The reality, of course, is much more messy.

The European Commission ostensibly manages trade policy on behalf of the European Union’s member countries, but its decisions must ultimately survive ratification by 38 national and regional parliaments. Both the Walloon assembly in Namur and the French community in Brussels temporarily vetoed the Comprehensive Economic and Trade Agreement, and countries like Austria and Italy have dragged their heels on ratification.

Tariffs are not currently applied against soybeans, and the Commission has very little influence over buying decisions. With China currently shifting its purchases to Brazil, European buyers were already likely to shift to American producers, but the economic bloc simply doesn’t have enough demand to offset the Asian country’s purchases – China’s soybean imports last year were roughly six times larger.

European LNG imports are increasing, but again, shipments from the United States will be dictated by demand and supply conditions – not through the trade policy channel.

In short, Juncker seems to have sold President a bridge – and (beyond proving that political leverage works on Trump) if you believe that this agreement brings the ‘trade wars’ narrative to an end, we have one to sell as well…

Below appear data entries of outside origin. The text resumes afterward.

Sn_6/Gr, minimum-energy configuration found, non-reacted with the surface
functional: r²SCAN+rVV10
remark: this method missed its lab check
binding energy per atom against isolated adatoms (positive if bound): 2.31 eV
energy to detach one atom as an isolated adatom: 3.23 eV
binding energy per atom against free atoms (positive if bound): 2.77 eV
energy to split into adsorbed clusters of 4 and 2 atoms: 3.87 eV
energy to split into adsorbed clusters of 3 and 3 atoms: 4.40 eV

OH-terminated a-WO$_3$ (4.1 OH/nm²) as a model for tungsten native oxide, reaction C2H5O* + H* → EtOH at a full inhibitor layer of ethanol (bound by EtOH + OH* → C2H5O* + H2O; 3.4 per nm²), 1.46 nm² surface unit cell
functional: transition-state theory on HSE06-D3(BJ)//r²SCAN+rVV10
remark: r2SCAN+rVV10 missed its lab check on layers' densities and losses; may be too low, as electrons probably enter the slab's coarsely sampled conduction band; one patch of a glass that a learned potential made; the loss may only thin the layer
log10 of the net rate per site in s⁻¹, ignoring competing reactions (150 °C): -4.6
log10 of the net rate per site in s⁻¹, ignoring competing reactions (250 °C): -0.2
log10 of the net rate per site in s⁻¹, ignoring competing reactions (350 °C): 2.8
log10 of the net rate per site in s⁻¹, ignoring competing reactions (450 °C): 4.9

a-GaZnO (Ga:Zn = 1:1), Ga atom (bonded to 4 O; 3.16 Å from the defect) at an O vacancy (charge +2; the missing O was bonded to 2 Ga and 1 Zn; nearest metals Ga at 1.9 Å, Ga at 2.0 Å, Zn at 2.2 Å, Zn at 3.1 Å and Ga at 3.2 Å)
functional: HSE06 on r²SCAN geometries
remark: such values missed their lab check; a learned potential made the glass
quadrupole coupling C_Q of ⁷¹Ga: -14.8 MHz

the gas-phase oxidative addition Ru(CH2CHCHCH2)(CO)2 + SiH2Cl2 → Ru(CH2CHCHCH2)(SiH2Cl)Cl(CO)2
functional: PBE0-D3(BJ)//ωB97X-D3(BJ)
remark: the same calculation in ωB97M-V missed its lab check on transition metals' reaction enthalpies
reaction enthalpy at 298 K: -52.9 kJ/mol

Al(N(CH$_3$)$_2$)3Br on Al/Sc-terminated Al$_3$Sc(111)
functional: optB88-vdW//rev-vdW-DF2
remark: the same calculation in rev-vdW-DF2 missed its lab check
formation energy (against Al(s), HBr(g), CH4(g), NH3(g) and H2(g)): 0.63 eV

chlorinated m-HfO$_2$($\bar{1}$11), Cl areal density 9.2 × 10¹⁴ cm⁻², reaction HfH2* + 2 Cl* → Hf vacancy + HfH2Cl2(g) at a top Hf atom (originally bonded to 4 O and 3 Cl), surface unit cell of 1.31 nm²
functional: r²SCAN+rVV10
remark: not checked against measurements; includes the strain of a crowded layer; may include a rearrangement of the surface
desorption energy of the etch product: 3.66 eV

gas-phase silyl-transfer TS leading from the reactants IrH(CO)$_4$ and SiH$_4$ to the products Ir(SiH$_3$)(CO)$_4$ and H$_2$, singlet PES
functional: ωB97X-D3(BJ)
H-H distance (forming bond): 1.28 Å
H-H Mayer bond order (forming bond): 0.20

H$_2$O_ads on iridium (211)
functional: detailed balance with unit sticking on rev-vdW-DF2
remark: this method missed its lab check on binding energies
log10 of the desorption rate constant in s⁻¹ (200 °C): 7.8
log10 of the desorption rate constant in s⁻¹ (300 °C): 9.0
log10 of the desorption rate constant in s⁻¹ (400 °C): 9.7

the reaction Ir(Me-amd)(CO)2* → Ir(CO)2* + Me-amd* on Si-terminated IrSi(011) (axes b < a < c), Me-amd: N,N'-dimethylacetamidinate
functional: rev-vdW-DF2
remark: this method puts whole depositions too far uphill
reaction energy (each species adsorbed separately): -0.89 eV

elementary step cyclo[CH$_2$CH$_2$CH$_2$CHCH]* → cyclo[CH$_2$CH$_2$CHCHCH]* + H* on the Ni/Si-terminated NiSi(111) surface
functional: harmonic transition-state theory on r²SCAN+rVV10//rev-vdW-DF2
remark: the same calculation in rev-vdW-DF2 missed its lab check on barriers
log10 of the forward rate constant in s⁻¹ (200 °C): 1.9
log10 of the forward rate constant in s⁻¹ (300 °C): 3.9
log10 of the forward rate constant in s⁻¹ (400 °C): 5.4
log10 of the backward rate constant in s⁻¹ (300 °C, per site at unit coverages): -3.4
log10 of the reaction probability per collision from the gas (300 °C): 0.0

amorphous InGaZnO4 of low density (5.53 g/cm³), In atom (bonded to 5 O; 3.84 Å from the defect) at interstitial H (charge -1; as a hydroxyl; nearest metals Zn at 2.4 Å, Zn at 2.5 Å, Zn at 2.6 Å, In at 3.3 Å and Ga at 3.4 Å)
functional: HSE06 on r²SCAN geometries
remark: such values missed their lab check, which had only other elements; a learned potential made the glass; it may ionize in a larger cell; metals trap two of the electrons, and in HSE06 such forms are almost never as stable as charge +1; includes a lasting rearrangement of the glass
quadrupole coupling C_Q of ¹¹⁵In: 287 MHz

Rh_5 cluster adsorbed on Cu(100), most stable horizontal arrangement
functional: r²SCAN+rVV10
remark: the program warned about an electronic state
shortest Rh-Rh distance within the cluster: 2.47 Å
shortest distance to a surface Cu atom: 2.49 Å
net Bader charge on the cluster: -0.82 e
net Hirshfeld spin moment on the cluster: 4.3 μB
adhesion energy against the free cluster frozen in this shape (positive if bound): 13.31 eV

a free-standing (011) film of 8 cation layers cut from polar orthorhombic (Pca21) ZrO2, polar axis c, 1×2 cell, with 1 × (OH⁻ added on the positive face and H⁺ added on the negative face) per 76 Å² cell
functional: r²SCAN+rVV10
remark: not checked against measurements
polar displacement in the film's middle as a share of the bulk's (along the bulk's direction): 53 %
polar displacement of the cations relative to the anions in the film's middle (in-plane magnitude): 0.091 Å
polar displacement of the cations relative to the anions in the film's middle (toward the positive face): 0.131 Å

gaseous Rh(EtCp)
functional: r²SCAN-D4//ωB97X-D3(BJ)
remark: the singlet is spin-contaminated, so the true gap may be twice this
energy of the singlet relative to the triplet: 23.7 kJ/mol

single In atom on suspended 1H-MoS$_2$ monolayer with three S-column vacancies surrounding a single ring
functional: HSE06+rVV10 on r²SCAN+rVV10 geometries
remark: not checked against measurements
barrier to pass through the sheet from where it lands: 1.59 eV
barrier to pass through the sheet from its deepest site: 1.84 eV

a-GaZnO (Ga:Zn = 1:2), Zn atom (bonded to 4 O; 2.32 Å from the defect) at interstitial H (charge -1; as H on metal; nearest metals Ga at 1.5 Å, Zn at 2.2 Å, Zn at 2.3 Å, Zn at 2.9 Å and Zn at 3.4 Å)
functional: DFT (r2SCAN)
remark: such values missed their lab check; a learned potential made the glass; usually not the lowest form at this charge; the sign means little, as η is near 1
quadrupole coupling C_Q of ⁶⁷Zn: 21.1 MHz
field-gradient asymmetry η: 0.95

the gas-phase dissociation i-Si4H10 → SiH(SiH3)2 + SiH3
functional: B2GP-PLYP-D3(BJ)//ωB97X-D3(BJ)
remark: not checked against measurements
bond dissociation energy at 0 K: 3.12 eV

amorphous mixed oxide of indium, gallium and zinc in the atomic proportions 1:2:1, O atom (bonded to 1 In, 1 Ga and 1 Zn; 3.99 Å from the defect) at an O vacancy holding two H (charge +2; as one H on metal and a hydroxyl; the missing O was bonded to 1 Ga and 3 Zn; nearest metals Zn at 1.8 Å, Zn at 1.9 Å, Zn at 2.1 Å, Ga at 2.4 Å and In at 3.4 Å)
functional: HSE06 on r²SCAN geometries
remark: such values missed their lab check; a learned potential made the glass
quadrupole coupling C_Q of ¹⁷O: 4.33 MHz

OH-terminated amorphous Al$_2$O$_3$ (7.2 OH nm⁻²), reaction C2H3O2* + H2 → AcOH + H* at a full inhibitor layer of acetic acid (bound by AcOH + OH* → C2H3O2* + H2O; 5.4 per nm²), 1.11 nm² surface unit cell
functional: r²SCAN+rVV10
remark: one patch of a glass that a learned potential made; the reference surface relaxed to a lower form; the slab has a lower form
length of the new H-Al bond in the product: 1.59 Å

phosphorus-doped oxide (PSG) with 1 P per 8 Si (Si$_{32}$P$_4$O$_{74}$ cell), reaction P=O + NH3 → P(NH2)-OH of one molecule with one P=O bond, at one 1.46 Å bond picked as typical, with the attacked P bonded to O at 1.46, O at 1.55, O at 1.57 and O at 1.57 Å, and the double bond's O to 1 P, in the product
functional: r²SCAN+rVV10
remark: the glass is a bond-switching model
distance from the attacked P to the double bond's O: 1.66 Å
distance from the attacked P to the molecule's N: 1.66 Å
distance from the molecule's N to the transferred H: 2.50 Å
distance from the double bond's O to the transferred H: 0.97 Å

first intermediate in the aqueous cleavage of the Si-F bond of SiF3-F by NH3, 3 further explicit waters, etchant at 1 mol/L, associative path; at this point: adduct
functional: ωB97M-V/SMD//B3LYP-D4
Si-F Wiberg bond order (bond to the leaving group): 0.60
intrinsic atomic orbital charge on the central Si: 2.06 e
intrinsic atomic orbital charge on the leaving F: -0.60 e
Si-O Wiberg bond order (new bond): 0.70

α-cristobalite SiO$_2$(101) surface with 4.9 Cl atoms per nm², surface O atom (bonded to 2 Si; 2.9 Å below the surface's top heavy atom; one of 8 alike)
functional: PBEsol ΔSCF on r²SCAN+rVV10 geometries
remark: its lab check passed, but had no case like this
core-level O 1s binding energy (from the vacuum level, calibrated to one measured line): 538.40 eV

the reaction Mo(NH2)Cl3* → Mo(HCl)(NH)Cl2* on Mo/N-terminated β-Mo2N(001)
functional: RPBE//rev-vdW-DF2
remark: this method puts whole depositions too far uphill
reaction energy (each species adsorbed separately): 2.22 eV

gaseous SbBr⁻, doublet, anion of: antimony monobromide
functional: ωB97X-D3(BJ)
Hirshfeld charge on the Sb atom: -0.60 e
Hirshfeld charge on the Br atom: -0.40 e
Hirshfeld spin population on the Sb atom: 0.94
Hirshfeld spin population on the Br atom: 0.06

Bottom Line: After a clear communication of intentions in June, market expectations were low going into today’s European Central Bank meeting – indeed, traders were arguably more focused on Mario Draghi’s tie colour than on his comments. Instead, with exports brought forward ahead of tariff deadlines and major uncertainties clouding the activity outlook, tomorrow’s second-quarter gross domestic product number in the United States is likely to introduce exchange rate volatility. Markets remain heavily long-dollar, and modestly short-euro – suggesting that positions could rationalize somewhat in the coming weeks as the trade war narrative fades and economies outside the United States begin to catch up.